Rule 7(3) of CSR rules state that, "Where a company spends an amount in excess of requirement provided under sub-section (5) of section 135 , such excess amount may be set off against the requirement to spend under sub-section (5) of section 135 up to immediate succeeding three financial years subject to the conditions that –
(i) the excess amount available for set off shall not include the surplus arising out of the CSR activities, if any, in pursuance of sub-rule (2) of this rule.
(ii) the Board of the company shall pass a resolution to that effect"
As rule 7(3) set off can be claimed where a company spends in excess of its csr obligations. MCA vide it's amendment notification dt: January 22, 2021 has inserted this rule. MCA further vide it's FAQ dt: August 25, 2021 has stated that set off can be claimed for excessive spend of CSR obligation from FY 2021 onwards and not for excessive CSR spend prior to FY2021. So taking a scenario wherein A ltd had CSR obligation of Rs 300,000 in FY 2020-21. It spent Rs 350,000 on CSR. So there is an excessive spend of Rs 50,000.
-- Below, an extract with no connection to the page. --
["N", 0.8333, 1.0, 0.3437], ["N", 0.6667, 0.1667, 0.3437], ["N", 0.8333, 0.5, 0.3437], ["N", 0.0, 0.8333, 0.3437], ["N", 1.0, 0.3333, 0.3437], ["H", 0.3333, 1.0, 0.3232], ["H", 0.1667, 0.1667, 0.3232], ["H", 0.3333, 0.5, 0.3232], ["H", 0.5, 0.8333, 0.3232], ["H", 0.6667, 0.6667, 0.3232], ["H", 0.6667, 0.1667, 0.3232], ["H", 0.8333, 0.5, 0.3232], ["H", 0.0, 0.8333, 0.3232], ["H", 1.0, 0.3333, 0.3232], ["Ga", 0.999, 0.4986, 0.9999], ["Ga", 0.1683, 0.8316, 0.997], ["Ga", 0.9956, 0.9983, 0.9972], ["Ga", 0.1703, 0.3376, 0.999], ["Ga", 0.3344, 0.6675, 0.0023], ["Ga", 0.3364, 0.1694, 0.9987], ["Ga", 0.501, 0.5027, 0.002], ["Ga", 0.6686, 0.8341, 0.0026], ["Ga", 0.503, 0.0039, 1.0], ["Ga", 0.6713, 0.336, 0.0033], ["Ga", 0.8316, 0.6671, 0.0019], ["Ga", 0.8318, 0.1604, 0.9979], ["N", 0.1657, 0.6666, 0.0124], ["N", 0.3325, 0.0001, 0.0115], ["N", 0.1672, 0.1669, 0.0103], ["N", 0.3329, 0.4998, 0.0148], ["N", 0.5004, 0.8372, 0.013], ["N", 0.5009, 0.3346, 0.0133], ["N", 0.6662, 0.6662, 0.0146], ["N", 0.8366, 0.001, 0.014], ["N", 0.6703, 0.167, 0.0133], ["N", 0.8366, 0.5025, 0.0145], ["N", 0.0036, 0.8354, 0.0112], ["N", 0.9997, 0.3305, 0.0112], ["Ga", 0.1658, 0.667, 0.052], ["Ga", 0.3328, 0.9997, 0.0516], ["Ga", 0.1663, 0.1665, 0.0511], ["Ga", 0.3328, 0.4995, 0.0532], ["Ga", 0.5002, 0.8344, 0.0526], ["Ga", 0.4995, 0.3333, 0.0527], ["Ga", 0.6666, 0.6665, 0.0533], ["Ga", 0.8348, 0.0011, 0.0525], ["Ga", 0.6678, 0.1659, 0.0525], ["Ga", 0.8343, 0.5007, 0.0532], ["Ga", 0.0014, 0.8347, 0.0514], ["Ga", 0.9996, 0.3324, 0.0514], ["N", 0.0, 0.5, 0.0653], ["N", 0.1667, 0.8333, 0.0653], ["N", 0.0, 0.0, 0.0653], ["N", 0.1667, 0.3333, 0.0653], ["N", 0.3333, 0.6667, 0.0653], ["N", 0.3333, 0.1667, 0.0653], ["N", 0.5, 0.5, 0.0653], ["N", 0.6667, 0.8333, 0.0653], ["N", 0.5, 0.0, 0.0653], ["N", 0.6667, 0.3333, 0.0653], ["N", 0.8333, 0.6667, 0.0653], ["N", 0.8333, 0.1667, 0.0653], ["Ga", 0.0, 0.5, 0.1049], ["Ga", 0.1667, 0.8333, 0.1049], ["Ga", 0.0, 0.0, 0.1049], ["Ga", 0.1667, 0.3333, 0.1049], ["Ga", 0.3333, 0.6667, 0.1049], ["Ga", 0.3333, 0.1667, 0.1049], ["Ga", 0.5, 0.5, 0.1049], ["Ga", 0.6667, 0.8333, 0.1049], ["Ga", 0.5, 0.0, 0.1049], ["Ga", 0.6667, 0.3333, 0.1049], ["Ga", 0.8333, 0.6667, 0.1049], ["Ga", 0.8333, 0.1667, 0.1049], ["N", 0.1667, 0.6667, 0.1178], ["N", 0.3333, 1.0, 0.1178], ["N", 0.1667, 0.1667, 0.1178], ["N", 0.3333, 0.5, 0.1178], ["N", 0.5, 0.8333, 0.1178], ["N", 0.5, 0.3333, 0.1178], ["N", 0.6667, 0.6667, 0.1178], ["N", 0.8333, 1.0, 0.1178], ["N", 0.6667, 0.1667, 0.1178], ["N", 0.8333, 0.5, 0.1178], ["N", 0.0, 0.8333, 0.1178], ["N", 1.0, 0.3333, 0.1178], ["Ga", 0.1667, 0.6667, 0.1573], ["Ga", 0.3333, 1.0, 0.1573], ["Ga", 0.1667, 0.1667, 0.1573], ["Ga", 0.3333, 0.5, 0.1573], ["Ga", 0.5, 0.8333, 0.1573], ["Ga", 0.5, 0.3333, 0.1573], ["Ga", 0.6667, 0.6667, 0.1573], ["Ga", 0.8333, 1.0, 0.1573], ["Ga", 0.6667, 0.1667, 0.1573], ["Ga", 0.8333, 0.5, 0.1573], ["Ga", 0.0, 0.8333, 0.1573], ["Ga", 1.0, 0.3333, 0.1573], ["N", 0.0, 0.5, 0.1702], ["N", 0.1667, 0.8333, 0.1702], ["N", 0.0, 0.0, 0.1702], ["N", 0.1667, 0.3333, 0.1702], ["N", 0.3333, 0.6667, 0.1702], ["N", 0.3333, 0.1667, 0.1702], ["N", 0.5, 0.5, 0.1702], ["N", 0.6667, 0.8333, 0.1702], ["N", 0.5, 0.0, 0.1702], ["N", 0.6667, 0.3333, 0.1702], ["N", 0.8333, 0.6667, 0.1702], ["N", 0.8333, 0.1667, 0.1702], ["Ga", 0.0, 0.5, 0.2097], ["Ga", 0.1667, 0.8333, 0.2097], ["Ga", 0.0, 0.0, 0.2097], ["Ga", 0.1667, 0.3333, 0.2097], ["Ga", 0.3333, 0.6667, 0.2097], ["Ga", 0.3333, 0.1667, 0.2097], ["Ga", 0.5, 0.5, 0.2097], ["Ga", 0.6667, 0.8333, 0.2097], ["Ga", 0.5, 0.0, 0.2097], ["Ga", 0.6667, 0.3333, 0.2097], ["Ga", 0.8333, 0.6667, 0.2097], ["Ga", 0.8333, 0.1667, 0.2097], ["N", 0.1667, 0.6667, 0.2226], ["N", 0.3333, 1.0, 0.2226], ["N", 0.1667, 0.1667, 0.2226], ["N", 0.3333, 0.5, 0.2226], ["N", 0.5, 0.8333, 0.2226], ["N", 0.5, 0.3333, 0.2226], ["N", 0.6667, 0.6667, 0.2226], ["N", 0.8333, 1.0, 0.2226], ["N", 0.6667, 0.1667, 0.2226], ["N", 0.8333, 0.5, 0.2226], ["N", 0.0, 0.8333, 0.2226], ["N", 1.0, 0.3333, 0.2226], ["H", 0.3333, 1.0, 0.2432], ["H", 0.1667, 0.1667, 0.2432], ["H", 0.3333, 0.5, 0.2432], ["H", 0.5, 0.8333, 0.2432], ["H", 0.6667, 0.6667, 0.2432], ["H", 0.6667, 0.1667, 0.2432], ["H", 0.8333, 0.5, 0.2432], ["H", 0.0, 0.8333, 0.2432], ["H", 1.0, 0.3333, 0.2432], ["O", 0.7856, 0.0743, 0.9091], ["O", 0.1825, 0.82, 0.9597], ["Nb", 0.1268, 0.285, 0.8438], ["O", 0.581, 0.5748, 0.9041], ["O", 0.7068, 0.1648, 0.7224], ["Nb", 0.6928, 0.5069, 0.8832], ["O", 0.798, 0.2797, 0.8694], ["Nb", 0.5406, 0.0646, 0.6956], ["O", 0.1106, 0.7279, 0.7154], ["O", 0.3587, 0.0424, 0.8693], ["O", 0.2721, 0.4533, 0.8541], ["O", 0.4443, 0.6121, 0.6799], ["O", 0.5893, 0.9224, 0.6929], ["O", 0.1673, 0.5683, 0.6375], ["Nb", 0.6028, 0.8031, 0.6664], ["O", 0.81, 0.1149, 0.9619], ["O", 0.6515, 0.2924, 0.6031], ["O", 0.656, 0.6809, 0.643], ["O", 0.8758, 0.0974, 0.7753], ["O", 0.1763, 0.638, 0.9035], ["P", 0.6002, 0.3754, 0.6795], ["O", 0.4401, 0.6739, 0.8816], ["P", 0.8899, 0.4114, 0.8521], ["O", 0.9997, 0.9326, 0.8668], ["O", 0.3795, 0.1931, 0.9613], ["O", 0.0753, 0.1466, 0.6568], ["Nb", 0.1969, 0.0697, 0.8749], ["O", 0.5657, 0.0118, 0.8731], ["Nb", 0.2424, 0.6066, 0.8699], ["Nb", 0.9996, 0.1244, 0.7446], ["O", 0.5184, 0.0483, 0.9628], ["P", 0.507, 0.6588, 0.9073], ["O", 0.1989, 0.1647, 0.8412], ["O", 0.9682, 0.4918, 0.9631], ["O", 0.6671, 0.802, 0.6006], ["Nb", 0.9182, 0.1045, 0.6296], ["O", 0.7711, 0.97, 0.6495], ["O", 0.554, 0.254, 0.6992], ["O", 0.3723, 0.8943, 0.9075], ["O", 0.7587, 0.0989, 0.8271], ["O", 0.0439, 0.4539, 0.8574], ["P", 0.8257, 0.2855, 0.7381], ["P", 0.3477, 0.5197, 0.9548], ["O", 0.5394, 0.3251, 0.6515], ["O", 0.8589, 0.3801, 0.8222], ["O", 0.9618, 0.2802, 0.7356], ["P", 0.0733, 0.433, 0.6209], ["O", 0.8389, 0.6849, 0.7222], ["Nb", 0.8456, 0.5282, 0.9439], ["Nb", 0.5064, 0.1713, 0.6238], ["O", 0.3544, 0.6898, 0.5992], ["O", 0.681, 0.8305, 0.9665], ["Nb", 0.2962, 0.7646, 0.6253], ["O", 0.824, 0.1407, 0.6025], ["Nb", 0.1715, 0.8788, 0.6876], ["O", 0.5204, 0.1509, 0.9077], ["O", 0.7848, 0.7042, 0.8702], ["O", 0.5897, 0.7957, 0.9209], ["O", 0.1436, 0.1605, 0.7627], ["P", 0.8636, 0.8314, 0.7121], ["P", 0.4024, 0.4751, 0.695], ["Nb", 0.7742, 0.0909, 0.8731], ["O", 0.3569, 0.9612, 0.7065], ["P", 0.1722, 0.185, 0.6809], ["O", 0.2401, 0.0921, 0.6806], ["O", 0.5386, 0.0904, 0.659], ["O", 0.3592, 0.1688, 0.6055], ["O", 0.1569, 0.9286, 0.9062], ["O", 0.8038, 0.636, 0.9654], ["O", 0.963, 0.9879, 0.9605], ["O", 0.8685, 0.9205, 0.736], ["O", 0.7462, 0.7993, 0.693], ["O", 0.5629, 0.3846, 0.8639], ["Nb", 0.855, 0.2136, 0.8003], ["O", 0.99, 0.0275, 0.6054], ["O", 0.1589, 0.3843, 0.6036], ["O", 0.4755, 0.5126, 0.9651], ["O", 0.6804, 0.3407, 0.9657], ["O", 0.8611, 0.5232, 0.8632], ["O", 0.2933, 0.3439, 0.6761], ["O", 0.5433, 0.4679, 0.6916], ["O", 0.4747, 0.9986, 0.606], ["O", 0.2122, 0.3843, 0.9619], ["O", 0.9847, 0.314, 0.6404], ["O", 0.2676, 0.7363, 0.8483], ["O", 0.1878, 0.8074, 0.6031], ["O", 0.4741, 0.8116, 0.6448], ["Nb", 0.169, 0.7893, 0.9222], ["P", 0.8532, 0.8556, 0.8793], ["O", 0.7669, 0.9141, 0.8657], ["O", 0.9783, 0.1855, 0.8674], ["O", 0.096, 0.1751, 0.7071], ["O", 0.9642, 0.6611, 0.9196], ["O", 0.5314, 0.5352, 0.6023], ["P", 0.6621, 0.6697, 0.6125], ["Nb", 0.8007, 0.9607, 0.9423], ["Nb", 0.5307, 0.1978, 0.9454], ["O", 0.9935, 0.7015, 0.6724], ["O", 0.7862, 0.2807, 0.7681], ["O", 0.758, 0.4678, 0.6792], ["O", 0.3537, 0.4599, 0.7227], ["O", 0.8644, 0.4298, 0.7261], ["O", 0.8605, 0.8768, 0.9098], ["Nb", 0.9276, 0.5992, 0.7034], ["O", 0.0476, 0.2932, 0.8108], ["O", 0.0103, 0.9061, 0.6998], ["O", 0.7029, 0.4154, 0.9171], ["P", 0.4526, 0.0193, 0.8889], ["O", 0.7944, 0.6655, 0.6034], ["O", 0.3418, 0.6475, 0.9654], ["O", 0.2297, 0.2033, 0.8964], ["O", 0.9846, 0.4697, 0.6023], ["O", 0.3652, 0.5428, 0.9237], ["O", 0.2508, 0.8569, 0.6572]]}, "definitions": "The barrier for holes is the channel's valence edge less the insulator's, and that for electrons is the insulator's conduction edge less the channel's. By our own rule, the glass's valence edge passes over one filled level for every 20 anions, which in oxides usually puts it 0.2 to 0.7 eV under the highest, and with nitrogen can put it further. Its conduction edge passes over up to as many empty levels that are spread over fewer than ten atoms.", "run_times": ["r²SCAN and HSE06 on the channel's crystal (4 atoms): 11 s on 16 vCPUs (Intel Xeon).", "melt, quench and vibrations of the glass with PET-MAD, 6 runs (105 atoms): 1,366 to 2,475 s each on 4 vCPUs (AMD EPYC).", "r²SCAN relaxation of the glass in the DFT code, 6 runs (105 atoms): 176 to 1,262 s each on 16 vCPUs (AMD EPYC, Intel Xeon).", "levels of the glass in the DFT code, once with HSE06 and twice with dielectric-dependent PBE0, 6 runs (105 atoms): 277 to 709 s each on 16 vCPUs (AMD EPYC, Intel Xeon).", "melt and quench of the insulator on the channel with PET-MAD, 10 runs (282 atoms): 1,297 to 1,551 s each on 16 vCPUs (AMD EPYC).", "r²SCAN relaxation of the stack in the DFT code, 10 runs (372 atoms): 467 to 1,531 s each on 16 vCPUs (Intel Xeon)."]}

Now the question is can this amount be claimed as set off by A Ltd in FY2021-22?
The answer is yes.
So if obligation for FY 2021-22 is Rs 400,000 then company need to spend Rs 350,000 only during FY 2021-22.
Now what if A Ltd has spent Rs 400,000 in FY2021-22? Then can we say A Ltd has not claimed set off or can we say we have claimed set off but we have again spent excess?
This can viewed either ways and both ways it is Correct.
To claim set off A ltd will have to pass board resolution and CFO certificate needs to mention it. One thing needs to be seen that set off is of actual CSR amount spent and not of surplus arising out of CSR.